I want to be a able to use photo shop as i have started the hobby of photography. As well, i need to edit 4k video for my Vlog and mini movies. usually about 45mins to 1hr and a half of 4k footage
Well, photoshop should be able to run quite well even with 8GB RAM for a hobbyist user, and video editing isn't as much memory intensive as it's processor/disk intensive - you're not going to store a full clip in RAM; the vast majority of it resides on disk and the software streams in the bits it needs to access dynamically.
The step up to 16 is like US$300 or so IIRC, and it's the top limit for the current 13" model. Whether that makes sense for you I can't say - like if you have cash burning in your pocket and nothing better to spend it on maybe. However most people are unlikely to cap out 8GB - I had 12GB in one of my older PCs (a socket 1366 Nehalem machine), and I had a hard time blowing even 50% of that. My PC after that had 16GB, and again, had a hard time using more than 50%. Chrome bugging and leaking memory like a sieve could do it (happened a couple times some years ago before they fixed that bug), or simply having super many tabs open, but otherwise...? No.
🙂
As for storage, I went with the 500GB SSD when I ordered my 2018 MBP as it was a decent amount of space without incurring too big a punch in the gut; the 1TB model was up $500 vs. the cost of the base configuration (250GB) - which is pretty crazy - and 2TB is just plain nuts. 4TB for the 15" model...well, did you just score big at the lottery or something? lol
External flash drives can be pretty damn fast these days, a USB 3.1 10Gbit/s drive is plenty friggin' fast, and certainly cheaper per gigabyte than what Apple charges for internal storage. Don't know pricing off-hand for thunderbolt drives; they're faster than any current flavor of USB, but also hella pricey from what I've seen. Speed will probably be overkill for your needs, but maybe you're made of money so maybe you'll want to go for it anyway what do I know.

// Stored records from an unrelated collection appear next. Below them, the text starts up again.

Sb -2.974 -8.001 -6.139
S 2.889 -16.03 -5.469
S -5.388 -11.998 -5.483
S 2.722 -7.976 -5.485
S 2.763 -11.996 -5.448
S -2.824 -14.103 -4.567
S 5.381 -9.987 -4.516
S -2.798 -9.949 -4.474
S 5.406 -13.947 -4.444
Br 0.269 -16.22 -3.918
Sb 3.005 -14.016 -3.68
Sb -5.204 -9.972 -3.712
Sb 2.976 -10.011 -3.705
Sb 3.061 -5.987 -3.687
Br 0.193 -4.188 -3.354
Br 0.142 -8.069 -3.256
Br 0.09 -12.068 -3.196
Br -4.065 -12 -1.996
Br -4.079 -7.909 -1.989
Br 4.119 -12.015 -1.941
Br 4.073 -8.083 -1.85
Sb 7.572 -9.42 -1.647
Sb -0.679 -5.882 -1.428
Sb -1.182 -14.629 -1.32
Sb -0.684 -10.174 -1.331
S -6.914 -9.813 -0.746
S 1.219 -14.216 -0.629
S 1.471 -10.152 -0.36
S 1.454 -5.959 -0.416

S in place of one Sb atom (Br20Ca4S13Sb11, charge +1), loosely relaxed in r2SCAN+rVV10:
48
Lattice="8.2879 -8.0021 0.0791 -8.2879 -8.0021 -0.0791 -0.0104 -8.0021 -9.9393" pbc="T T T"
Br -1.485 -19.983 -9.516
Br -1.497 -16.004 -9.454
Br -1.483 -12.016 -9.513
Br 6.774 -16 -9.449
Ca -6.93 -16.005 -8.501
Ca 1.378 -20.035 -8.366
Ca 1.302 -16.006 -8.382
Ca 1.378 -11.967 -8.36
Br -4.478 -18.091 -8.208
Br -4.471 -13.911 -8.216
Br 3.944 -18.127 -8.121
Br 3.946 -13.866 -8.123
Br 0.085 -18.021 -6.752
Br 0.082 -13.987 -6.752
Br -0.013 -9.959 -6.753
Br -0.011 -6.038 -6.759
Sb -3.255 -12.081 -6.425
Sb 5.031 -11.96 -6.346
Sb -2.95 -8.022 -6.198
S -3.551 -16.011 -5.71
S 2.89 -16.006 -5.509
S -5.512 -12.027 -5.457
S 2.778 -11.982 -5.37
S 2.701 -7.999 -5.403
S -2.994 -14.289 -4.574
S 5.481 -13.986 -4.551
S -2.805 -10.032 -4.622
S 5.295 -9.706 -4.493
Sb -5.173 -9.94 -3.808
Sb 3.114 -14.079 -3.728
Br 0.097 -16.002 -3.393
Br -0.002 -11.998 -3.392
Sb 2.918 -10.056 -3.413
Br 0.069 -8 -3.394
Sb 2.913 -5.952 -3.425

😀 If you're like most people and feel pain in your wallet buying a Macbook Pro then you'll probably want to settle for the base configuraition 256GB Mac, and then expand storage externally with a USB drive when you start to feel cramped.
You put the important stuff on the internal drive; software that you use, and the project you're working on. Then you can move already finished stuff onto an external drive and archive it there. Also think of a backup solution. An external drive is NOT a backup, not if it is the only copy, and even if it is a 2nd copy that is still a bad backup solution... A good backup solution is off-site storage, so that say, a house fire (or theft) can't annihilate both copies of your stuff at once.
But that's a different topic really.